(Beginning of Provided text)
Candlefox

Not ready to give up here yet, so it's just going to be where I catalog books I read and own.  Love/hate relationship with goodreads     

The Lovely Bones - Alice Sebold

I'm not quite sure I understand all the hype about this book.  My issue is not with the book's horrendous events, but with it's sloppy and trite writing.  The movie is equally disappointing with the exception of Stanley Tucci and Susan Sarandon, but still felt like a tampon commercial.  What may be saddest about the book is that it is included on summer reading lists for some local high schools.  Because poor writing needs to be encouraged. 

The Winters in Bloom - Lisa Tucker

Terrible.  Absolutely terrible and really disappointing.  The writing was sloppy and disjointed.  The entire book was telling what happened and never showing.  A page turner this was not and I have no idea why I finished this instead of pulling the bookmark after 100 pages.  An excellent idea for a novel that could have been great had it been in the hands of a more capable writer.  This is up there with stinkers like My Sister's Keeper and The Time Traveler's Wife.  Definitely not recommended.
(End of Provided text)
*What the exercise asks*.
According to the book review page, which two actors are named as the exception to the disappointing movie of "The Lovely Bones"?
(Beginning of Material provided)
[r²SCAN] tetragonal niobium nitride Nb₄N₃ in I4/mmm, no. 139, Co_Nb center, most stable of the symmetry-inequivalent sites: partial charge on cobalt from Bader analysis = 0.54 e, magnetic moment on the Co atom = 1.96 μB, trace of the relaxation volume tensor = -2.5 Å^3, shortest cobalt-nitrogen distance = 2.21 Å, shortest cobalt-niobium distance = 2.84 Å
[ωB97M-V//r2SCAN+rVV10] clean (110)-oriented GaAs surface, reaction PH3(g) → PH2* + H* (dissociative adsorption; PH2 goes to the Ga atom and H to the As atom) at two top atoms that surface each other across a trough (bare Ga and bare As), 1.35 nm² surface cell (remark: r2SCAN+rVV10 missed its lab check on barriers): activation energy from the adsorbed state = 0.92 eV, energy of the transition state above the separated reactants = 0.14 eV, reverse barrier = 0.37 eV
[r²SCAN] amorphous In-Ga-Zn-O (In:Ga:Zn = 5:1:6), In atom (bonded to 5 O and 1 H; to 6 O without the defect; 1.89 Å from the defect) at an O vacancy holding two H (charge +2; as one H on metal and a hydroxyl; the missing O was bonded to 1 In and 3 Zn; nearest metals Zn at 1.8 Å, In at 2.0 Å, Zn at 2.4 Å, Zn at 2.4 Å and In at 3.6 Å) (remark: not checked against measurements; a learned potential made the glass; includes a lasting rearrangement of the glass; without the cell's charged background, about 0.2 eV higher per unit of positive charge; with the core hole its sign may differ): In 1s XPS binding energy shift (initial-state approximation) referenced to the mean of all In sites in the defect-free film = -0.02 eV, In 1s BE shift (initial state only, same atom, defective minus pristine) = 0.39 eV
[HSE06 on r2SCAN geometries] amorphous In-Ga-Zn-O (In:Ga:Zn = 1:3:2), O atom (bonded to 3 Ga at 1.83 to 2.11 Å), quenched structure 3, no defects (remark: such values missed their lab check; a learned potential made the glass): electric quadrupole coupling constant C_Q of the O-17 nucleus = 3.88 MHz
[PBEsol] Lu4Rh7Ge6 in Im-3m, r2SCAN structure: areal ballistic conductance for transport normal to the (001) plane = 0.338 ×10¹⁵ S/m², areal ballistic conductance for transport normal to the (110) plane = 0.359 ×10¹⁵ S/m², areal ballistic conductance for transport normal to the (111) plane = 0.361 ×10¹⁵ S/m²
[transition-state theory on HSE06-D3(BJ)//r2SCAN+rVV10] hydroxylated monoclinic ZrO2(-111), with 4.5 bridging OH per nm², reaction MoO2Cl2 → MoO2Cl* + Cl*, 1.33 nm² cell, gas at 10 Pa (remark: r2SCAN+rVV10 missed its lab check on sticking probabilities; includes a rearrangement of the surface; other bonds change too; with estimated vibrations): log10 of the surface reaction rate constant relative to the adsorbed state, k in s⁻¹, T = 250 °C = 7.8
[r2SCAN on r2SCAN+rVV10 geometries] clean W(110), reacted SiHCl3 (split into Cl2HSi (on W) and Cl (on W)), surface coverage 0.88 nm⁻² (remark: other products may be lower): work function after adsorption = 5.00 eV
[HSE06 on r2SCAN geometries] low-density a-InGaZnO₄ model with ρ = 5.24 g·cm⁻³, In atom (bonded to 5 O; 3.30 Å from the defect) at interstitial H (charge -1; as H on metal; nearest metals In at 1.8 Å, In at 2.8 Å, Ga at 3.0 Å, Zn at 3.2 Å and In at 3.3 Å) (remark: such values missed their lab check, which had only other elements; a learned potential made the glass; usually not the lowest form at this charge; includes a lasting rearrangement of the glass): nuclear quadrupole interaction constant C_Q(¹¹⁵In) = -153 MHz
[LC-ωPBE-D3(BJ)/SMD//B3LYP-D4] OH⁻-induced splitting of the Si–N bond of the water-solvated silicon nitride cluster Si(NH₂)₃-NH₂, 3 extra explicit H2O, [etchant] = 1 M, associative pathway (remark: this method missed its lab check; in ωB97M-V/SMD it lies below a neighboring minimum, so is no barrier from that side): Gibbs energy of the third activated complex (breaking of the Si-N bond and transfer of H) minus that of the separated reactants at 25 °C = 35.0 kJ mol⁻¹
[r2SCAN (VASP)] hexagonal silicon carbide (SiC) in P6₃mc, no. 186, Tl on Si's site at the triple Shockley stacking fault (5,3) on (0001), 4H crystal, Zhdanov numbers ordered toward the Si face, Q = -1, vs. the same defect on a hexagonal bulk site on the energetically favored side of the polar fault (remark: not checked against measurements; uncertain by about 0.01 eV from the potential step across the fault): relative defect energy ΔE at a cubic (k) site 0.9 Å from the fault mid-plane towards the anion-polar face = 0.136 eV, site energy at 1.6 Å from the fault center toward the cation face (hexagonal stacking) = 0.053 eV, relative defect energy ΔE at a cubic (k) site 3.5 Å from the fault mid-plane towards the anion-polar face = 0.203 eV, E_seg (cubic stacking, 4.1 Å from the fault midplane toward the cation face) = 0.148 eV, relative defect energy ΔE at a cubic (k) site 13.5 Å from the fault mid-plane towards the anion-polar face = 0.338 eV
[B2GP-PLYP-D3(BJ)//ωB97X-D3(BJ)] the gas-phase dissociative electron attachment e⁻ + ScFCl2 → ScFCl⁻ + Cl (remark: not checked against measurements): thermochemical onset at 0 K = 3.99 eV
[r2SCAN on r2SCAN+rVV10 geometries] amorphous SiO₂ with 4.1 OH groups/nm², O atom (in CH2O; bonded to C, and to Si of the surface) of reacted HCHO (inserted into a surface Si-O bond), surface coverage 0.69 nm⁻² (remark: one small patch, and a learned potential made the glass; the surface is metastable, as it has a lower form; other products may be lower): net Bader charge of the oxygen atom in the ground state = -1.40 e, O Bader charge (core-hole state, incl. hole charge) = -0.79 e, adsorbate's uptake of Bader electrons in response to core ionisation (overstates the charge transfer) = 0.28
[r2SCAN+rVV10] W(NtBu)2(NMe2)2 adsorbed on Si(111), with one H on each top Si atom, not dissociated, surface concentration 0.65E14 cm-2: net atoms-in-molecules (Bader) charge on the adsorbate = -0.01 e, change in vacuum level on adsorption = -0.12 eV
[HSE06] free-standing SnO monolayer with S at the O site (remark: such values missed their lab check): ε(0/−) − Ev = 3.20 eV, Ec − ε(0/−) = 0.79 eV, ε(0/-1) − E_vac = -2.90 eV
[TASK] Si₄O₅N₂ on (001)-oriented Si, Si dangling bond (backed by three Si, a centre of the Pb family) with added S near the interface, Si side of interface 1, d = 0.9 Å (remark: one site in one model; shallow levels aren't counted; a lower structure may be missing; the passivant also bonds to other atoms; a nearby site is lower; a lower state of another sort isn't counted; includes a wider rearrangement of the stack): preferred charge state for a Fermi level at the Si valence-band edge = 1 e, stable charge state at the Si CBM = -1 e
[B2GP-PLYP-D3(BJ)//ωB97X-D3(BJ)] the gas-phase dissociative ionization e⁻ + WO2(OiPr)2 → WO2(OiPr) + OiPr⁺ (rearranged) + 2 e⁻ (remark: not checked against measurements): thermochemical onset at 0 K = 10.54 eV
DFT results

Within r²SCAN, zircon-type LuCrO<sub>4</sub> (opposite spins on successive (001) layers) is found to have a density of states within about 0.4 eV of the Fermi level of 0.361 states/eV per atom, a largest spin moment on one atom of 0.973 μB and an energy relative to the ferromagnetic start of 34.14 meV per Cr atom.
Within r²SCAN, PtAgIr6 (space group P4/mmm) is found to have a lattice constant a of 3.891 Å, a lattice constant c of 7.738 Å, a density of 20.64 g/cm³ and a mean distance to the nearest neighbour of 2.725 Å.
Within SevenNet-l3i5 (machine-learned potential), CsAlS<sub>2</sub> (space group No. 15) (remark: without LO-TO splitting) is found to have a highest zone-center phonon of 488 cm-1.
FeCo<sub>15</sub>Ni<sub>4</sub> (space group No. 123) (at 5 GPa) was studied in PET-OMat-S (machine-learned potential), where its volume equals 10.6 Å³/atom.
C<sub>14</sub>H<sub>8</sub>Se<sub>2</sub> (space group No. 61) (at 1 GPa) was studied in r²SCAN+rVV10, where its hole mass (harmonic mean over directions) equals 1.240 m_e.
Ca<sub>2</sub>ZnS<sub>3</sub> (space group No. 164) was studied in GGA-PBEsol, where its volume equals 20.0 Å³/atom.
InAl5P2Sb4 (space group Cm) was studied in r²SCAN-L, where its formation energy equals -0.32 eV/atom.
Within PBEsol+DMFT, FeCoPtNi<sub>5</sub> (space group No. 25) is found to have a calculated band gap of 0.00 eV.
Within r²SCAN, Co<sub>3</sub>Ga<sub>2</sub>In<sub>2</sub> (space group No. 166) is found to have a formation energy of 0.08 eV/atom.
Within GLLB-SC, α-cristobalite SiO<sub>2</sub> (space group No. 92) is found to have a calculated smallest direct gap of 9.832 eV. Experimentally, SiO2 (P42/mnm) has an optical gap of 8.75 eV (single crystal, 290 K, optical absorption threshold).
HfNbCrN<sub>3</sub> (space group No. 12) was studied in PET-OMat-S (machine-learned potential) (remark: not the ground state), where its transverse speed of sound in a polycrystal equals 3.187 km/s and its elastic Debye temperature equals 483.5 K.
Ga<sub>2</sub>Se<sub>2</sub>Te (space group No. 109) (biaxially strained by +0.75% in the (001) plane) was studied in DFT-LDA, where its hole mass (harmonic mean over directions) equals 0.357 m_e, its energy relative to the unstrained cell equals 0.650 meV/atom and its mean in-plane stress, positive in tension equals 0.489 GPa.
Within GGA-PBEsol, ScHf4Fe5 (space group P4/mmm) is found to have a density of 11.71 g/cm³, a mean distance to the nearest neighbour of 2.648 Å, a lattice constant a of 3.088 Å, a lattice constant c of 15.44 Å and a mean distance from the Hf site to its 8 nearest neighbours of 2.665 Å.
Ni<sub>2</sub>PdIn<sub>4</sub> (space group No. 166) was studied in SevenNet-0 (machine-learned potential), where its formation energy equals -0.21 eV/atom.
Fe<sub>3</sub>GeO<sub>4</sub> (space group No. 121) was studied in GGA-PBEsol (remark: not the ground state), where its density of states within about 0.2 eV of the Fermi level equals 0.702 states/eV per atom, its spin polarisation near the Fermi level equals -99.54 % and its largest spin moment on one atom equals 3.389 μB.
Ca2CoPtN (space group P4/mmm) was studied in WC, where its density of states within about 0.2 eV of the Fermi level equals 0.452 states/eV per atom.
Within DFT-LDA, paramontroseite VO<sub>2</sub> (under uniaxial strain of -2% in the [001] direction) is found to have a density of states within about 0.4 eV of the Fermi level of 0.612 states/eV per atom, a spin polarisation near the Fermi level of 64.32 % and a largest spin moment on one atom of 0.979 μB.
Within HSE, Cd<sub>4</sub>MnS<sub>4</sub>Se (space group No. 82) (opposite spins on successive (110) layers) is found to have a largest spin moment on one atom of 4.465 μB.
InSbSSe<sub>2</sub> (space group No. 156) was studied in r²SCAN+D3(BJ), where its calculated smallest direct gap equals 0.687 eV.
alpha-N (space group No. 205) (at 4 GPa) was studied in DD-PBE0, where its calculated band gap equals 12.71 eV. When N2 (Pa-3) is measured, the optical gap is 8.5 eV (film, 6 K, VUV absorption).
Sc<sub>2</sub>PdSb<sub>3</sub> (space group No. 115) was studied in PBEsol+DMFT, where its calculated band gap equals 0.00 eV.
Ir4Co4Si3Ge (space group Pm) was studied in PET-OMat-S (machine-learned potential), where its shear modulus (Hill average) equals 90.27 GPa, its Young's modulus (Hill average) equals 239.5 GPa, its Poisson's ratio (Hill average) equals 0.327, its longitudinal speed of sound in a polycrystal equals 5.244 km/s, its transverse speed of sound in a polycrystal equals 2.660 km/s and its elastic Debye temperature equals 381.5 K.
Within GGA-PBEsol, CsAgPtF6 (space group P312) is found to have a static dielectric constant of 5.6.
C<sub>4</sub>H<sub>4</sub>GaI<sub>3</sub>N<sub>2</sub> (space group No. 2) was studied in DFT-LDA, where its calculated band gap equals 2.08 eV.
(End of Material provided)
*Answer for this exercise*.
Stanley Tucci and Susan Sarandon.